Beacon library to host memorabilia exhibit

Concerned that black history is being lost, Barbara McCaskill has over the years built a collection of clippings, posters, photographs and other memorabilia. Every so often the Beacon resident asks others — she describes herself as “persuasive” — to borrow parts of their collections and puts together an exhibit.

That time has come again. Her most recent effort opens on Saturday, Feb. 8, at the Howland Public Library in Beacon, with a reception from 1 to 3:30 p.m. The display will continue through March 1.

McCaskill, 75 (or, as she says, “nearly 76!”), mounted her first exhibit at the library in 2011, two years after she joined the Southern Dutchess chapter of the National Association for the Advancement of Colored People (NAACP). She timed it to coincide with Black History Month, which takes place each February.

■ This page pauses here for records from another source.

Relaxed structures from a DFT study of one Cu atom on free-standing monolayer 1H-MoSe2 with a vacancy of one Mo and three of its Se neighbours (cut from the upper face)

They can include metastable forms and reference structures, such as a clean host or a free molecule. Learned potentials proposed many of the starting structures, and made any amorphous part.

A slab (CuMo26Se51, net moment 1 μB), relaxed in r2SCAN+rVV10:
78
Lattice="14.8664 8.5831 0 -14.8664 8.5831 0 0 0 17" pbc="T T F"
Se 13.158 7.633 6.731
Se 9.853 7.624 6.803
Se -3.312 13.288 6.797
Se 0 13.312 6.793
Se 3.289 13.335 6.846
Se -3.244 1.934 6.876
Se 3.29 1.933 6.897
Se -1.598 4.688 6.932
Se 4.956 4.747 6.925
Se -4.938 4.751 6.916
Se -6.584 7.61 6.921
Se -3.273 7.589 6.937
Se 3.292 7.588 6.939
Se 6.588 7.613 6.907
Se -9.895 7.661 6.88
Se -1.622 10.449 6.915
Se -8.246 10.467 6.922
Se -4.937 10.451 6.907
Se 1.65 10.455 6.929
Se 4.947 10.464 6.912
Se 8.262 10.483 6.894
Se -6.621 13.319 6.882
Se 6.606 13.345 6.91
Se 1.631 4.67 6.954
Se 0.016 7.562 6.962
Se -13.427 7.874 7.272
Mo 11.553 8.507 8.386
Cu 14.322 8.58 8.446
Mo -1.671 14.312 8.362
Mo 1.633 14.312 8.418
Mo -11.487 8.618 8.531
Mo 8.269 8.562 8.538
Mo -3.281 11.441 8.539
Mo 9.926 11.41 8.548
Mo -4.928 14.301 8.484
Mo 4.918 14.323 8.536
Mo -1.624 2.811 8.609
Mo 1.685 2.769 8.619
Mo 0.01 5.631 8.616
Mo -6.595 5.703 8.572
Mo -3.274 5.67 8.585
Mo 3.3 5.674 8.592
Mo 6.619 5.707 8.562
Mo -8.24 8.557 8.582
Mo -4.933 8.557 8.583
Mo -1.633 8.555 8.595
Mo 1.658 8.554 8.602
Mo 4.953 8.561 8.581
Mo -9.894 11.424 8.581
Mo -6.583 11.425 8.559
Mo 3.301 11.449 8.561
Mo 6.603 11.424 8.557
Mo 0.004 11.468 8.551
Se -0.005 1.54 10.043
Se 10.004 7.597 10.145
Se -3.234 13.435 10.128
Se -0.028 13.55 10.122
Se -4.945 4.716 10.224
Se 4.983 4.746 10.235
Se -9.929 7.603 10.227
Se -6.588 7.604 10.239
Se -3.286 7.592 10.244
Se 6.637 7.616 10.221
Se 11.589 10.334 10.176
Se -8.226 10.477 10.23
Se -4.918 10.495 10.218
Se -1.634 10.511 10.219
Se 1.645 10.513 10.224
Se 4.947 10.49 10.223
Se 8.27 10.465 10.205
Se 6.576 13.345 10.197
Se -6.552 13.355 10.186
Se 3.225 13.421 10.164
Se -1.658 4.666 10.269
Se 1.677 4.654 10.261
Se 0.01 7.58 10.256
Se 3.313 7.596 10.251
Se -11.539 10.413 10.26

A slab (CuMo26Se51, net moment 1 μB), relaxed in r2SCAN+rVV10:
78
Lattice="14.8664 8.5831 0 -14.8664 8.5831 0 0 0 17" pbc="T T F"
Se -13.172 7.667 6.743
Se -9.861 7.644 6.786
Se 9.894 7.656 6.837
Se -3.336 13.325 6.782
Se -0.011 13.335 6.752
Se 3.334 13.3 6.758
Se -3.249 1.942 6.881
Se 3.215 1.946 6.872
Se -1.609 4.7 6.916
Se 1.59 4.694 6.923
Se -4.94 4.753 6.892
Se 4.926 4.756 6.897
Se 8.238 4.762 6.877
Se -6.591 7.622 6.882
Se -3.289 7.603 6.908
Se -0.008 7.584 6.935
Se 3.275 7.598 6.909
Se 6.587 7.617 6.89
Se -8.28 10.489 6.877
Se -4.96 10.47 6.88
Se -1.654 10.471 6.883
Se 1.625 10.466 6.882
Se 4.945 10.459 6.873
Se 8.264 10.477 6.883
Se 6.63 13.331 6.855
Se 13.366 7.803 7.076
Cu -14.506 8.747 8.264
Mo 1.706 14.307 8.324
Mo -11.534 8.515 8.396
Mo -1.7 14.298 8.362
Mo -6.606 5.712 8.534
Mo 6.589 5.712 8.545
Mo 9.932 5.737 8.497
Mo -8.272 8.569 8.522
Mo 8.255 8.565 8.543
Mo 11.518 8.577 8.474
Mo -9.935 11.421 8.538
Mo -6.613 11.431 8.53
Mo 6.596 11.429 8.522
Mo 9.91 11.429 8.547
Mo -3.304 11.461 8.518
Mo -0.013 11.489 8.505
Mo 3.29 11.46 8.506
Mo 4.934 14.311 8.461
Mo -1.655 2.824 8.601
Mo 1.605 2.831 8.622
Mo -3.289 5.689 8.562
Mo -0.009 5.663 8.595
Mo 3.273 5.686 8.566
Mo -4.953 8.572 8.55
Mo -1.655 8.581 8.567
Mo 1.641 8.576 8.567
Mo 4.937 8.569 8.551
Se -0.016 1.574 10.023
Se -9.982 7.592 10.142
Se -3.248 13.426 10.139
Se 3.251 13.434 10.108
Se 0.029 13.586 10.065
Se -4.968 4.748 10.203
Se -1.674 4.694 10.249
Se 4.945 4.732 10.206
Se -6.626 7.62 10.193
Se -3.307 7.615 10.216
Se -0.008 7.616 10.229
Se 3.292 7.615 10.218
Se 6.6 7.618 10.205
Se 9.948 7.602 10.184
Se -11.589 10.344 10.168
Se 11.556 10.394 10.211
Se -8.271 10.474 10.187
Se -4.947 10.501 10.188
Se -1.646 10.539 10.188
Se 1.629 10.54 10.178
Se 4.926 10.506 10.182
Se 8.242 10.482 10.192
Se -6.585 13.353 10.169
Se 6.567 13.356 10.154
Se 1.656 4.703 10.257

A slab (CuMo26Se51, net moment 1 μB), relaxed in r2SCAN+rVV10:
78
Lattice="14.8664 8.5831 0 -14.8664 8.5831 0 0 0 17" pbc="T T F"
Cu -0.213 15.429 6.431
Se -12.981 7.633 6.798
Se 0.004 13.202 6.86
Se 3.403 13.251 6.932
Se -9.8 7.663 7.019
Se -3.346 13.328 7.041
Se 3.238 1.976 7.086
Se -8.204 4.751 7.099
Se 4.942 4.785 7.144
Se 8.255 4.786 7.148
Se -6.574 7.636 7.145
Se 9.911 7.696 7.145
Se -1.678 10.442 7.146
Se 1.638 10.437 7.114
Se -8.26 10.515 7.124
Se -4.967 10.472 7.139
Se 4.973 10.453 7.117
Se -3.289 1.956 7.176
Se -1.642 4.696 7.229
Se -4.943 4.772 7.183
Se 1.606 4.759 7.156
Se -3.297 7.606 7.182
Se -0.021 7.58 7.195
Se 3.287 7.618 7.157
Se 6.599 7.632 7.157
Se 8.27 10.486 7.178
Se 13.537 8.02 7.982
Mo 1.744 14.277 8.428
Mo -11.516 8.526 8.576
Mo -1.673 14.287 8.581
Mo -9.915 5.731 8.668
Mo 3.304 11.45 8.722
Mo -0.005 11.468 8.732
Mo 1.65 2.889 8.829
Mo 4.939 2.86 8.769
Mo -6.615 5.735 8.805
Mo 3.286 5.715 8.811
Mo 6.594 5.727 8.808
Mo 9.941 5.762 8.771
Mo -8.254 8.59 8.771
Mo -4.952 8.587 8.824
Mo -1.66 8.575 8.836
Mo 1.641 8.575 8.815
Mo 4.94 8.581 8.81
Mo 8.234 8.574 8.838
Mo -6.607 11.445 8.792
Mo 6.591 11.447 8.787
Mo -3.319 11.455 8.778
Mo -1.706 2.818 8.913
Mo -4.969 2.879 8.853
Mo -3.306 5.72 8.854
Mo -0.003 5.672 8.862
Mo 11.42 8.685 8.865
Se 0.058 1.436 9.884
Se 0.068 13.58 10.21
Se -9.995 7.603 10.349
Se 3.227 13.461 10.277
Se -11.587 10.334 10.374
Se -8.279 10.494 10.436
Se -1.635 10.549 10.433
Se 1.637 10.547 10.409
Se 4.913 10.525 10.435
Se -6.58 13.364 10.433
Se -3.212 13.434 10.372
Se 6.542 13.381 10.407
Se -1.669 4.714 10.528
Se 1.679 4.709 10.507
Se 4.944 4.74 10.454
Se -4.994 4.794 10.495
Se -6.637 7.645 10.463
Se -3.31 7.641 10.504
Se 0.001 7.623 10.492
Se 3.291 7.63 10.474
Se 6.573 7.624 10.481
Se 9.886 7.602 10.51
Se -4.951 10.517 10.461
Se 8.211 10.504 10.479
Se 11.515 10.489 10.569

A slab (CuMo26Se51, net moment 1 μB), relaxed in r2SCAN+rVV10:
78
Lattice="14.8664 8.5831 0 -14.8664 8.5831 0 0 0 17" pbc="T T F"
Se -13.151 7.657 6.729
Se -9.849 7.649 6.804
Se 0.005 13.338 6.795
Se 3.317 13.314 6.798
Se -3.284 13.361 6.847
Se -3.287 1.96 6.897
Se 3.249 1.96 6.876
Se 1.602 4.714 6.934
Se -8.241 4.762 6.883
Se -4.952 4.773 6.926
Se 4.942 4.777 6.917
Se 8.264 4.788 6.911
Se -6.584 7.639 6.908
Se -3.288 7.615 6.941
Se 3.277 7.615 6.938
Se 6.587 7.636 6.923
Se 9.898 7.687 6.881
Se -8.258 10.509 6.896
Se -4.943 10.491 6.913
Se -1.645 10.481 6.931
Se 1.626 10.475 6.917
Se 4.941 10.477 6.909
Se 8.25 10.493 6.924
Se -1.628 4.696 6.955
Se -0.012 7.588 6.964
Se 13.431 7.901 7.277
Mo -11.549 8.533 8.386
Cu -14.316 8.604 8.446
Mo -1.629 14.338 8.419
Mo 1.677 14.338 8.363
Mo -9.934 5.743 8.485
Mo 9.953 5.766 8.537
Mo -8.265 8.588 8.54
Mo 11.491 8.646 8.532
Mo -9.921 11.436 8.549
Mo 3.285 11.467 8.541
Mo -1.681 2.794 8.62
Mo 1.629 2.837 8.611
Mo -4.968 2.867 8.582
Mo -6.615 5.733 8.564
Mo -3.296 5.7 8.593
Mo -0.006 5.657 8.617
Mo 3.278 5.696 8.586
Mo 6.599 5.729 8.574
Mo -4.949 8.587 8.583
Mo -1.654 8.58 8.604
Mo 1.637 8.58 8.597
Mo 4.936 8.583 8.584
Mo 8.244 8.583 8.583
Mo -6.599 11.45 8.558
Mo -3.297 11.475 8.562
Mo 0.001 11.494 8.552
Mo 6.587 11.451 8.56
Se 0.009 1.564 10.042
Se -10 7.622 10.146
Se 3.239 13.461 10.13
Se 0.033 13.576 10.122
Se 4.949 4.741 10.226
Se -8.31 4.797 10.187
Se -4.98 4.772 10.236
Se 8.295 4.789 10.198
Se -6.633 7.642 10.222
Se 3.29 7.618 10.245
Se 6.592 7.629 10.241
Se 9.933 7.63 10.228
Se -11.584 10.359 10.177
Se -8.266 10.491 10.207
Se -4.943 10.517 10.225
Se -1.641 10.54 10.225
Se 1.638 10.536 10.22
Se 4.922 10.521 10.22
Se 8.23 10.503 10.231
Se -3.22 13.447 10.165
Se -1.673 4.679 10.262
Se 1.662 4.692 10.271
Se -3.309 7.622 10.252
Se -0.007 7.606 10.257
Se 11.543 10.44 10.261

A slab (CuMo26Se51, net moment 1 μB), relaxed in r2SCAN+rVV10:
78
Lattice="14.8664 8.5831 0 -14.8664 8.5831 0 0 0 17" pbc="T T F"
Se 0.007 2.076 6.665
Se 11.517 10.514 6.829
Se -1.688 4.855 6.856
Se 1.685 4.85 6.867
Se -9.849 7.61 6.913
Se 9.845 7.615 6.886
Se -11.538 10.499 6.862
Se -3.334 13.291 6.897
Se 0.002 13.301 6.882
Se 3.332 13.3 6.924
Se -1.647 16.204 6.908
Se -4.965 4.765 6.986
Se 4.96 4.756 6.988
Se -6.59 7.619 7.017
Se 3.313 7.644 7.01
Se 6.591 7.62 7.011
Se -3.313 7.652 7.003
Se 0.002 7.675 6.981
Se -8.261 10.479 7.005
Se -4.967 10.476 7.014
Se -1.645 10.491 7.001
Se 1.656 10.49 7.011
Se 4.969 10.472 7.02
Se 8.258 10.486 6.998
Se -6.63 13.329 6.996
Se 6.622 13.332 7.014
Se -13.375 7.722 7.226
Cu -0.325 0.429 8.288
Mo -1.618 2.893 8.387
Mo 1.585 2.899 8.39
Mo 11.548 8.554 8.434
Mo -11.496 8.554 8.49
Mo 1.68 14.249 8.5
Mo -1.69 14.288 8.457
Mo -4.908 2.837 8.61
Mo 4.912 2.838 8.622
Mo -3.294 5.712 8.621
Mo -0.003 5.704 8.563
Mo 3.289 5.703 8.629
Mo 8.28 8.565 8.638
Mo -3.304 11.459 8.647
Mo -0.001 11.474 8.643
Mo -4.926 14.314 8.594
Mo 4.926 14.313 8.625
Mo -6.594 5.71 8.667
Mo 6.598 5.71 8.66
Mo -8.268 8.561 8.657
Mo -4.952 8.58 8.681
Mo -1.653 8.588 8.659
Mo 1.653 8.584 8.663
Mo 4.958 8.573 8.683
Mo -6.615 11.433 8.666
Mo 6.619 11.427 8.672
Mo 3.314 11.45 8.663
Se -3.074 1.791 10.152
Se 3.078 1.822 10.166
Se -1.597 4.648 10.193
Se 1.582 4.651 10.204
Se 10.035 7.639 10.228
Se -3.25 13.433 10.245
Se -0.022 13.553 10.215
Se -4.912 4.724 10.296
Se 4.921 4.729 10.297
Se -9.99 7.632 10.279
Se -6.615 7.619 10.329
Se -3.287 7.598 10.316
Se -0.003 7.579 10.284
Se 3.289 7.592 10.319
Se 6.636 7.618 10.321
Se -8.31 10.48 10.303
Se -4.947 10.505 10.326
Se -1.643 10.516 10.307
Se 1.64 10.513 10.311
Se 4.958 10.49 10.335
Se 8.324 10.473 10.299
Se -6.575 13.368 10.29
Se 3.255 13.408 10.278
Se 6.588 13.357 10.303

A slab (Mo26Se51), relaxed in r2SCAN+rVV10:
77
Lattice="14.8664 8.5831 0 -14.8664 8.5831 0 0 0 17" pbc="T T F"
Se -9.883 7.654 6.846
Se 9.893 7.653 6.846
Se -3.314 13.297 6.803
Se 0.005 13.301 6.769
Se 3.323 13.298 6.803
Se -3.281 1.926 6.857
Se 3.291 1.926 6.858
Se -1.627 4.707 6.911
Se 1.637 4.706 6.911
Se -4.952 4.757 6.904
Se 4.962 4.757 6.905
Se -6.588 7.616 6.9
Se -3.286 7.604 6.913
Se 0.005 7.569 6.936
Se 3.296 7.603 6.914
Se 6.598 7.615 6.901
Se -8.248 10.479 6.902
Se -4.948 10.456 6.892
Se -1.633 10.452 6.906
Se 1.643 10.452 6.906
Se 4.957 10.456 6.892
Se 8.257 10.479 6.901
Se -6.601 13.34 6.89
Se 6.611 13.34 6.89
Se -13.375 7.787 7.256
Se 13.384 7.785 7.254
Mo -1.663 14.26 8.373
Mo 1.673 14.26 8.373
Mo -11.484 8.598 8.489
Mo 11.494 8.598 8.487
Mo -6.587 11.428 8.548
Mo -3.298 11.431 8.537
Mo 3.308 11.431 8.537
Mo 6.597 11.428 8.547
Mo 0.005 11.467 8.536
Mo -4.913 14.315 8.51
Mo 4.922 14.315 8.509
Mo -1.685 2.808 8.564
Mo 1.696 2.808 8.566
Mo 0.005 5.637 8.582
Mo -6.607 5.712 8.556
Mo -3.292 5.694 8.563
Mo 3.302 5.694 8.563
Mo 6.617 5.712 8.556
Mo -8.244 8.562 8.557
Mo -4.941 8.563 8.567
Mo -1.642 8.555 8.577
Mo 1.653 8.555 8.577
Mo 4.951 8.563 8.567
Mo 8.254 8.562 8.557
Mo -9.906 11.427 8.554
Mo 9.916 11.427 8.553
Se 0.005 1.354 9.478
Se -3.234 13.397 10.14
Se 3.244 13.397 10.14
Se 0.005 13.547 10.119
Se -4.959 4.747 10.212
Se -1.664 4.664 10.228
Se 1.674 4.664 10.228
Se 4.97 4.747 10.212
Se -9.936 7.603 10.195
Se -6.602 7.613 10.222
Se -3.294 7.601 10.231
Se 0.005 7.577 10.23
Se 3.304 7.602 10.231
Se 6.612 7.613 10.222
Se 9.947 7.604 10.194
Se -11.565 10.41 10.223
Se 11.576 10.409 10.221
Se -8.244 10.48 10.207
Se -4.934 10.487 10.212
Se -1.635 10.504 10.202
Se 1.645 10.504 10.202
Se 4.944 10.487 10.212
Se 8.254 10.481 10.207
Se -6.559 13.353 10.185
Se 6.57 13.353 10.184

Barbara McCaskill, with one of the binders from her collection. (Photo by A. Rooney)

The following year, McCaskill returned to the library but also created a display at the Rombout Middle School. A librarian there had created a questionnaire for students to research famous black Americans, but most of them were contemporary figures that the children would have heard of.

“The idea of my collection was to put on an exhibit where parents could explain to their kids who everyone was,” McCaskill recalls.

To assemble her exhibits, McCaskill says she make lots of phone calls and visits to persuade people to lend their material, but nothing seems unfamiliar because phone calls and visits are also what she does as part of her volunteer work. Items for the display “come in little by little — I’m still working on some people,” she says, with a smile. “I want to highlight not just famous people but people who have done things in the Beacon community.”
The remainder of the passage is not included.